BOND NEGOTIATIONS; CARING FOR ANIMALS IN LOS ANGELES; POMONA COLLEGE PROFESSOR QUESTIONED ABOUT TIES TO VENEZUELA; FEDERAL JUDGE ORDERS GOOGLE TO GIVE UP DATA
BOND NEGOTIATIONS
Governor Schwarzenegger and state lawmakers and have given themselves one more day to try to put the largest bond measure in California history on the June ballot. If an agreement isn’t reached today, the measure may be postponed until the November ballot. Larry Mantle talks with KPCC Reporter Tamara Keith, Sacramento Bee Reporter Dan Weintraub, Assembly Speaker Fabian Nunez and Rick Keene, Assemblyman, 3rd District about the sticking points.
CARING FOR ANIMALS IN LOS ANGELES
Larry Mantle talks with Ed Boks, the newly appointed General Manager of the Los Angeles Animal Services, an beleaguered agency that has been in turmoil regarding the best way to care for thousands of abandoned pets in the City of LA.
POMONA COLLEGE PROFESSOR QUESTIONED ABOUT TIES TO VENEZUELA
Larry talks with Professor of Latin American History and Chicano Studies at Pomona College, Miguel Tinker-Salas, and the President of Pomona College, David Oxtoby about the questioning of Tinker-Salas and students, by L.A. County sheriff's deputies working for a federal task force.
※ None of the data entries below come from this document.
Computed values

ωB97M-V//r2SCAN+rVV10 predicts that tricarbonyl(trimethylenemethane)ruthenium adsorbed on a full inhibitor layer of CF3COOH (bound by CF3COOH + OH* → C2O2F3* + H2O; 3.4 per nm²), less one molecule per cell, on amorphous SiO2 with 4.1 OH per nm² (1.45 nm² cell) (remark: not checked against measurements; one patch of a glass that a learned potential made; the slab has a lower form) has a molecular adsorption energy (negative if bound) of -0.67 eV.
Calculated properties

Compound & Space group & Case & Functional & Remark & Result \\
\hline
orthorhombic Bi3InS6 & Cmc21 & - & r2SCAN+rVV10 & - & switching energy barrier ΔE (upper limit) 171 meV atom⁻¹; upper limit on the depth of the polar energy well 67.2 meV atom⁻¹; ideal polarisation reversal field (upper limit) 396 MV/cm; energy of the nonpolar reference structure relative to the polar phase 152 meV atom⁻¹ \\
orthorhombic SrSc2S4 & Pnma & electron carriers & r2SCAN with spin–orbit coupling & - & Seebeck coefficient S at T = 900 K and doping concentration 1e+18 cm⁻³ -613 uV/K; Seebeck coefficient S at T = 900 K and doping concentration 1e+19 cm⁻³ -416 uV/K; Seebeck coefficient S at T = 900 K and doping concentration 1e+20 cm⁻³ -226 uV/K; Seebeck coefficient S at T = 900 K and doping concentration 1e+21 cm⁻³ -97 uV/K \\
orthorhombic InNbB2O6 & Pmn21 & - & DFT-r2SCAN & signs depend on the cell's orientation & r51 -12.5 pm/V; r33 -4.74 pm/V; r42 -1.68 pm/V; r23 1.15 pm/V; r13 -0.68 pm/V \\
hexagonal TlGe3TaO9 & P-6c2 & at 300 K & DFT-r2SCAN & - & 50% quantile of the κL-weighted phonon frequency distribution for a 100 nm grain size 124 cm⁻¹; 90% quantile of the κL-weighted phonon frequency distribution for a 100 nm grain size 311 cm⁻¹ \\
KAu5 & P6/mmm & - & PBEsol with spin–orbit coupling & - & phonon energy at which the cumulative resistivity at 77 K reaches 50% of its total 7.4 meV \\
triclinic AuSeO3 & P-1 & free holes & HSE06 with spin–orbit coupling & - & (PF/τ)_max (300 K) 8.5 ×10¹⁰ W/(m K² s); (PF/τ)_max (600 K) 14 ×10¹⁰ W/(m K² s); (PF/τ)_max (900 K) 15 ×10¹⁰ W/(m K² s) \\
melilite-type Ca2ZnSi2O7 & - & - & DFT-r2SCAN & - & peak center of the strongest Raman line 909 cm⁻¹; area percentage of the strongest Raman peak 27; scattering efficiency of the strongest Raman-active phonon 28 ×10⁻⁹ per cm per sr; total Raman scattering efficiency 110 ×10⁻⁹ per cm per sr; average electronic permittivity εel 2.88 \\
monoclinic Bi2FeO(SeO3)2Cl3 & P21/m & - & r2SCAN+U+rVV10 & - & Se rms displacement from equilibrium along a, ⟨u_a²⟩^(1/2), at 298 K 0.097 angstrom; Se rms displacement from equilibrium along b, ⟨u_b²⟩^(1/2), at 298 K 0.079 angstrom; root-mean-square displacement of selenium along the c axis at 298 K 0.088 angstrom; Cl rms displacement from equilibrium along a, ⟨u_a²⟩^(1/2), at 298 K 0.117 angstrom; Cl rms displacement from equilibrium along b, ⟨u_b²⟩^(1/2), at 298 K 0.136 angstrom; root-mean-square displacement of chlorine along the c axis at 298 K 0.127 angstrom \\
monoclinic BaSrCuO3 & C2/m & - & DFT-r2SCAN & - & Ba rms displacement from equilibrium along a, ⟨u_a²⟩^(1/2), at 298 K 0.075 angstrom; Ba rms displacement from equilibrium along b, ⟨u_b²⟩^(1/2), at 298 K 0.081 angstrom; root-mean-square displacement of barium along the c axis at 298 K 0.080 angstrom; Sr rms displacement from equilibrium along a, ⟨u_a²⟩^(1/2), at 298 K 0.074 angstrom; Sr rms displacement from equilibrium along b, ⟨u_b²⟩^(1/2), at 298 K 0.080 angstrom; root-mean-square displacement of strontium along the c axis at 298 K 0.079 angstrom \\
Ba2Cd2As3 & C2/m & - & HSE06 with spin–orbit coupling & - & 600 K conductivity-to-relaxation-time ratio (undoped) 0.011 ×10¹⁸ per Ω m s; 900 K conductivity-to-relaxation-time ratio (undoped) 0.15 ×10¹⁸ per Ω m s \\
tetragonal Ag2MnAlTe4 & I-4 & - & r2SCAN+rVV10 & - & single-axis rms displacement u_rms (Ag, 0 K) 0.053 angstrom; single-axis rms displacement u_rms (Mn, 0 K) 0.053 angstrom; single-axis rms displacement u_rms (Al, 0 K) 0.058 angstrom; single-axis rms displacement u_rms (Te, 0 K) 0.045 angstrom \\
monoclinic CaMg4S5 & C2/m & - & DFT-r2SCAN & - & specific heat cv at 298 K 0.759 J/(g K) \\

The Professor was questioned about the Venezuelan community in Los Angeles and about his teachings in the classroom.
FEDERAL JUDGE ORDERS GOOGLE TO GIVE UP DATA
A federal judge said today he intends to require Google Inc. to turn over some information to the Department of Justice in its quest to revive a law making it harder for children to see online pornography. U.S. District Judge James Ware did not immediately say whether the data will include words that users entered into the Internet's leading search engine. The legal showdown over how much of the Web's vast databases should be shared with the government has pitted the Bush administration against the Mountain View-based company, which resisted a subpoena to turn over any information because of user privacy and trade secret concerns. Larry talks with Eugene Volokh, the Gary T. Schwartz Professor of Law at the UCLA School of Law. He is an expert in internet law, and Pam Dixon, Executive Director of the World Privacy Forum, a non-profit public interest research center focusing on areas of technology and privacy.